To effectively discuss career progression with new hires, consider the following strategies:
- Schedule regular conversations – set aside time for career development discussions, ideally a year into their role, to ensure they are ongoing and relevant.
- Prepare ahead of time – understand their current role, performance and aspirations to tailor the conversation to their needs.
- Create a comfortable environment – foster open communication by providing a relaxed setting where they feel comfortable sharing their thoughts.
- Align personal aspirations with college/unit goals – help them connect their career goals with the College’s objective to create a sense of purpose.
- Encourage small experiments – support them in trying a new class, conference, or training assumption that align with their interests and career development.
Tips for Talking About Career Development
- Set development expectations – the belief that employees should receive a promotion and pay increase if they acquire new knowledge, skills, or abilities creates unrealistic expectations for managers because of the limited opportunities to provide promotions or significant pay increases. That is why managers must clarify the expectation to employees that ongoing development is a baseline for job performance. To represent this mindset shift, the career lattice model shows how job and career growth have shifted from a vertical ladder progression to a vertical, horizontal, and diagonal progression that can change throughout an employee’s career. Movement on the lattice can be represented by growth in their job, on their team, or their career.
- Clearly define the employee’s responsibility – successful development conversation resulting in real professional growth are not a one-way street. What often gets overlooked is the employees’ role in having successful development conversations that result in meaningful growth. Employees have a shared responsibility with their manager to establish an ongoing pattern of effective development conversations by showing a desire for guidance, feedback, and coaching for improved performance and career growth.

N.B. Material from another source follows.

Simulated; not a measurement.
{"formula": "BN", "space_group": "F-43m", "property": "Raman spectrum", "method": {"name": "harmonic modes at Γ, from force constants, Born charges and Raman tensors by perturbation theory in r²SCAN, with Placzek's formula for a powder's areas at 532 nm and 300 K, off resonance", "program": "The DFT code, with our own scripts for the modes, their symmetries and their areas", "known_error": "In our tests on 40 insulators, half of 110 measured Raman lines were met within 1.4%, and nine in ten within 7%; the line of largest area was the one that is measured strongest in 8 of 10 crystals (whose spectra we took from memory), and no efficiency was set against a measured one."}, "notes": ["Stability away from Γ wasn't calculated.", "The remaining notes are on the crystal's structure and ground state.", "The measured crystal that matches it was made under high pressure, and may be only metastable at normal pressure.", "A real form can lie above another if it is made at high pressure or temperature. DFT can also misrank two forms, as r²SCAN puts rutile above anatase, and hcp Co above bcc.", "The gap in r²SCAN is typically 20 to 30% too narrow, by our tests."], "structure": {"cell": {"a": 3.61}, "sites": [["B", "4a", 0, 0, 0], ["N", "4c", 0.25, 0.25, 0.25]], "relaxed_in": "r²SCAN", "starting_structure": "a measured one from the Crystallography Open Database"}, "values": {"lines_allowed_by_symmetry": 1, "strongest_line_cm-1": 1044, "strongest_line_percent_of_area": 100, "strongest_line_efficiency_1e-9_per_cm_per_sr": 72, "total_efficiency_1e-9_per_cm_per_sr": 72, "lines": [{"frequency_cm-1": 1044, "symmetry": "T2", "area_percent_of_strongest": 100, "kinetic_energy_and_motion": "B 56%, N 44%"}], "optical_modes_by_where_symmetry_allows_them": {"Raman and infrared": "T2"}, "mean_electronic_permittivity": 4.45}, "measured": ["The measured highest Raman-active phonon that isn't an LO mode is 1056 cm⁻¹, by Raman scattering, on a grain of about 200 μm (Chatzakis et al., arXiv:1812.11146, 2018).", "A measured frequency includes anharmonicity, which a harmonic one leaves out, and a mode that the measurement doesn't see can lie higher.", "Measured: electronic permittivity 4.5 (cubic, 300 K).", "Measured: electronic permittivity 4.46."], "ground_state": {"method": "r²SCAN", "program": "dft", "energy_above_hull_meV_per_atom": 59, "magnetic_order": "none"}, "notes_on_the_results": {"notes": ["This crystal's measured lines, matched by symmetry and order, are as quoted by Cai et al. (arXiv:1108.0154).", "Polar modes are given at their transverse frequencies, with only the Raman area that is scattered near those. Their longitudinal and oblique waves scatter at other frequencies, up to 1302 cm⁻¹, and are left out of the lines, the total and the shares.", "The remaining notes are on the crystal's structure and ground state.", "The crystal lies 59 meV per atom above another structure of this formula, a measured one (COD 9008997) in space group P6_3/mmc, whose strongest bonds, judged by their lengths, form layers."]}, "run_times": {"this_property": ["r²SCAN DFPT Γ-point phonons, permittivity and Born charges with their ground state (2 atoms, 9×9×9 k-mesh, 10×10×10 k-mesh for the field's response in a reduced basis): 21 s on 4 vCPUs (Intel Xeon).", "r²SCAN DFPT Raman tensors and χ⁽²⁾ with their ground state (2 atoms, 6×6×6 k-mesh, 12×12×12 k-mesh for the field's response in a reduced basis): 50 s on 16 vCPUs (AMD EPYC).", "Together these used 15 vCPU-minutes."]}}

- Co-Create meaningful development goals – setting clear and meaningful development goals provides the benefits of clarity, focus, and accountability. A meaningful development goal is a magnet for maximizing one’s effort to achieve an intended behavior change. Helping employees define a challenging, achievable, and meaningful development goal is not a one-size fits all approach. Managers should remain humble, help employees see real opportunities for growth, and consider ways that growth might look difficult for all employees.
- Ongoing coaching conversations – once a goal is defined, the focus of development conversations shifts to coaching the team member on what’s going well, what could be better, and how you can help the employee develop professionally. Effective developmental coaching requires leading by asking quality questions. Leading with questions allows leaders to understand the employees’ perspectives before choosing what input they need to provide. Shifting from leading through telling to leading through coaching helps create an environment where employees feel valued, empowered, and motivated.